Briefing the Commission, she said that in 1979, she lost her business in Cape Coast when Rawlings staged the coup. Madam Kaitoo who begun her statement in tears said “342 bags of flour that I had ordered from Cape Coast was seized and confiscated without any apparent reason.

According to her, she was elected the leader of the Zone 6 Bakers Association in Cape Coast following the inefficiency of the then leader. Madam Kaitoo said during the 1983 farming, there was a scarcity of flour and the avail one were being sold to government agencies and departments at that time.

She said the Association decided to contribute money to buy flour in bulk and share amongst themselves. “That was when the whole trouble started”, she remarked. Madam Kaitoo said one Kwame Forson, who was then the District Secretary seized 80 bags of flour and she (Madam Kaitoo) was accused of diverting about 10 bags of flour. “Knowing that was false I did not react to the allegation.

According to Madam Kaitoo said she was arrested by one Aboagye together with two PDC Officers and two Police Officers and taken to the Council in Accra. At the Council, Madam Kaitoo said she was subjected to severe slaps by some PDC members and later taken back to a Police Station in Cape Coast without any charge.

She said she later in the Daily Graphic, which appeared on the 25 October 1983 with a front-page headline “Baker suspended for Indiscipline”. Knowing that the story was false she went to query the then publisher of the Daily Graphic urging him to write a rejoinder to cleanse the minds of those who had read the stories.

She said the publisher refused saying “hey, Madam don’t you know that Daily Graphic is a governmental property”. She said effort to get the Ghanaian Times to her in this wise proved futile, thus she reported the case to a Military Officer, who she named Officer Quarshigah of the Military Police and then Officer Tackie, all to no avail.

Madam Kaitoo said she was later on attacked and beaten by a group of people she believed to have been organised by Kwame Forson, the District Secretary. “I reported to the Gondar Barracks and the taxi driver, Billy who drove her to the Gondar Barracks was later arrested and interrogated by the Police accusing him of conspiracy.

She said the case was investigated and was freed of her charge.
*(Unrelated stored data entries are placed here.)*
Calculated properties

When an ordered monolayer of the carboxylic acid C12H24O3 (R-COOH → RCOO* + ½ H2, R = 11-hydroxyundecyl) on bare Mo(110) substrate (grafting density 4.09 molecules/nm², 2 per simulation cell) is calculated with rev-vdW-DF2 (remark: this kind of calculation missed its lab check; a carboxylate has bent over, and binds through its carbon too), the monolayer thickness (from the uncoated surface's top atom to the molecules', not counting H) is 12.3 Å.
We ran HSE06 ΔSCF on r2SCAN+rVV10 geometries on a Cl atom (bonded to Ti; Cl-Ti 2.25 Å) of intact adsorbed TiCl4 on amorphous Al₂O₃ surface with F at an areal density of 7.2 atoms/nm² (surface coverage 0.90 nm⁻²) (remark: its lab check passed, but had no case like this; one small patch, and a learned potential made the glass; the surface is metastable, as it has a lower form; partly dissociated, with a bond stretched by over 18%; a bond of the surface opens) and found that its core-level Cl 2p3/2 binding energy (from the vacuum level of the adsorbate-free surface, calibrated to one measured line) is 204.80 eV.
We ran RPBE ΔSCF on r2SCAN+rVV10 geometries on a C atom (in C4CoO4; bonded to O and Co; C-O 1.14 Å, C-Co 1.78 Å; one of 4 alike) of reacted Co2(CO)8 (split into 2 × C4CoO4 (on Co and Si)) on pristine CoSi₂(111) terminated by a complete Si–Co–Si triple layer (surface coverage 0.91 nm⁻²) (remark: not checked against measurements; other products may be lower) and found that its core-level C 1s binding-energy shift (relative to C bonded to O and 2 Co in gaseous Co2(CO)8, after adding the adsorbate-free surface's work function) is -1.56 eV.
When (2,4-dimethylpentadienyl)(ethylcyclopentadienyl)ruthenium adsorbed on a full inhibitor layer of butanal (bound by butanal → C4H7O* + ½ H2; 3.8 per nm²), less one molecule per cell, on clean ruthenium (0001) surface (slab cell with a surface area of 1.57 nm²) is calculated with optB88-vdW//r2SCAN+rVV10 (remark: not checked against measurements), the molecular adsorption energy (negative if bound) is -0.97 eV.
We ran ωB97M-V/SMD//B3LYP-D4 on the fourth transition state in the aqueous cleavage of the Si-N bond of Si(NH2)3-NH2 (a cluster model of silicon nitride) by HF with H3O⁺ (3 further explicit waters, etchant at 1 mol/L, its parts already together, associative path; at this point: Si-F forms) and found that its Si-N Wiberg bond order (bond to the leaving group) is 0.82, its intrinsic atomic orbital charge on the central Si is 1.76 e, its intrinsic atomic orbital charge on the leaving N is -1.06 e and its Si-F Wiberg bond order (forming bond) is 0.14.
When the dissociation of gaseous CH₃I⁺ into CH₂I and H⁺ is calculated with ωB97M-V//ωB97X-D3(BJ) (remark: not checked against measurements), the dissociation energy at 0 K is 8.44 eV.
We ran r²SCAN on an O atom (neighbours In at 2.09 Å (which has 4 O), In at 2.31 Å (4 O), In at 2.31 Å (6 O), In at 2.43 Å (6 O); 2.53 Å from the defect) at an O vacancy holding one H (charge +1; as H on metal; the missing O was bonded to 2 In and 2 Zn; nearest metals Zn at 1.9 Å, In at 2.0 Å, In at 2.2 Å, Zn at 2.4 Å and Zn at 3.0 Å) in amorphous InGaZnO_x (In/Ga/Zn molar ratio 5/1/6) (remark: not checked against measurements; a learned potential made the glass; without the cell's charged background, about 0.2 eV higher per unit of positive charge; with the core hole its sign may differ) and found that its initial-state O 1s binding-energy shift (relative to its element's mean in the defect-free film) is 0.43 eV and its initial-state O 1s binding-energy shift (relative to the same atom without the defect) is 0.66 eV.
When a C atom (in C14H17Ru; bonded to 3 H and C) of the adsorbed product of the step Ru(EtCp)2 → C14H17Ru* + H* (Ru(EtCp)2 dissociates at a C-H bond of an ethyl's CH3) on adsorbate-free Ir(111) (surface coverage 0.98 nm⁻²) is calculated with r2SCAN ΔSCF on r2SCAN+rVV10 geometries (remark: its lab check passed, but had no case like this; the product may have lower forms), the core-level C 1s binding energy (from the Fermi level, calibrated to one measured line) is 284.49 eV.
We ran r2SCAN+rVV10 on tetragonal (P42/nmc) Hf0.5Zr0.5O2 with Gd on 6.25% of the cation sites, Ce on 3.12% of the cation sites and compensating vacancies on 1.56% of the O sites (stress-free, one quasi-random Zr15Hf14Gd2CeO63 cell) and found that its effective coordination number of Gd is 7.8, its mean bond length of Gd is 2.347 Å, its effective coordination number of Hf is 6.4, its mean bond length of Hf is 2.128 Å, its effective coordination number of Zr is 6.9 and its mean bond length of Zr is 2.162 Å.
When N on Si's site in diamond cubic Si (Fd-3m) (net spin 0 μB at charge +1 and 1 μB at charge 0) is calculated with r²SCAN (remark: such values missed their lab check), the effective phonon energy (charge +1, along the +1/0 configuration coordinate) is 34 meV, the relaxation energy (charge 0, from the geometry of charge +1) is 0.26 eV, the Huang Rhys factor (charge 0, from the geometry of charge +1) is 13 and the effective phonon energy (charge 0, along the +1/0 configuration coordinate) is 21 meV.
When the reaction OH(surface) + 1/2 F2(g) → F(surface) + 1/2 O2(g) + 1/2 H2(g) on amorphous HfO2 with 6.7 OH per nm², after replacing 6.7 OH per nm² by F (1.20 nm² cell) is calculated with HSE06//r2SCAN+rVV10 (remark: not checked against measurements; a rebuilt layer, which a real surface needn't reach; one patch of a glass that a learned potential made), the mean reaction energy (from zero up to this coverage) is -0.70 eV.
We ran r²SCAN on an O atom (bonded to 4 In; 3.42 Å from the defect) at interstitial H (charge +1; as a hydroxyl; nearest metals In at 2.6 Å, In at 2.6 Å, In at 2.8 Å, In at 2.8 Å and In at 3.5 Å) in amorphous In₂O₃ (a-In₂O₃) (remark: not checked against measurements; a learned potential made the glass; without the cell's charged background, about 0.2 eV higher per unit of positive charge; with the core hole its sign may differ) and found that its initial-state O 1s binding-energy shift (relative to its element's mean in the defect-free film) is 0.28 eV and its initial-state O 1s binding-energy shift (relative to the same atom without the defect) is 0.26 eV.
We ran LC-ωPBE-D3(BJ)/SMD//B3LYP-D4 on the reaction in water of the NH₂O⁻ anion with the silicon nitride model compound Si(NHSiH₃)₂(OH)-NHSiH₃ to break the Si–N bond (plus 3 explicit H2O, etchant conc. 1 M, proceeding associatively) (remark: this method missed its lab check; ωB97M-V's Si-N barriers are far below those from measured etch rates) and found that its Gibbs energy barrier at 25 °C (largest rise from the reactants or any minimum reached first) is 56.9 kJ/mol and its log10 of the Eyring rate per bond in s⁻¹ (25 °C, 1 mol/L of etchant) is 2.8.
When germanium replacing nitrogen in wurtzite aluminum nitride (energetically preferred configuration in each charge state) is calculated with r²SCAN (remark: not checked against measurements), the transition level above valence band (0/-1) is 2.43 eV, the pressure coefficient of the transition level's height above the valence band (0/-1) is 9 meV/GPa and the pressure coefficient of the transition level's depth below the conduction band (0/-1) is 33 meV/GPa.
We ran PBE0-D3(BJ) on the gas-phase reaction Al(Me-amd)I2 → Al(CH3)I2 + CH3NCNCH3 (Me-amd: N,N'-dimethylacetamidinate) (remark: not checked against measurements) and found that its reaction enthalpy at 298 K is 285.2 kJ/mol and its reaction entropy at 298 K and 1 bar is 203 J/(mol K).
We ran r2SCAN+rVV10 on the reaction AlI* + 2 F* → Al vacancy + AlF2I(g) at a top Al atom (originally bonded to 5 F) on five-coordinate site of α-AlF₃(011̄2) (A = 1.92 nm² per surface cell) (remark: not checked against measurements; a state may be metastable) and found that its desorption energy of the etch product is 4.96 eV.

Madam Kaitoo said the Coordinator of the District Secretary apologised on behalf. “But I was not compensated”, she remarked.

She said on one occasion her husband was attacked and beaten. According to her, she had to save her husband’s life by firing a gun belonging to her husband, which she took from their room, thereby dispersing the mob who had to run for their dear life at the shot of the gun.

At this point a member of the Counsel for the Commission asked her “Where did you learn how to shoot a gun? She replied, “It is only God who can tell”. She said she and her husband where taken to court and she was asked by the Magistrate to sign a bond that she would never shoot a gun. Madam Kaitoo said she refused and told the Magistrate that should what caused her to shoot the gun happen again she would shoot. “Who knows? My husband might have been killed if I had not shot the gun.

Concluding, she told the Commission that though her two children are now of age, all those atrocities she experienced made her unable to properly cater for her two children. General Erskine and other members of the Commission appealed to Madam Kaitoo to support her allegation with receipts, documents and at least two witnesses for the necessary help to be provided her.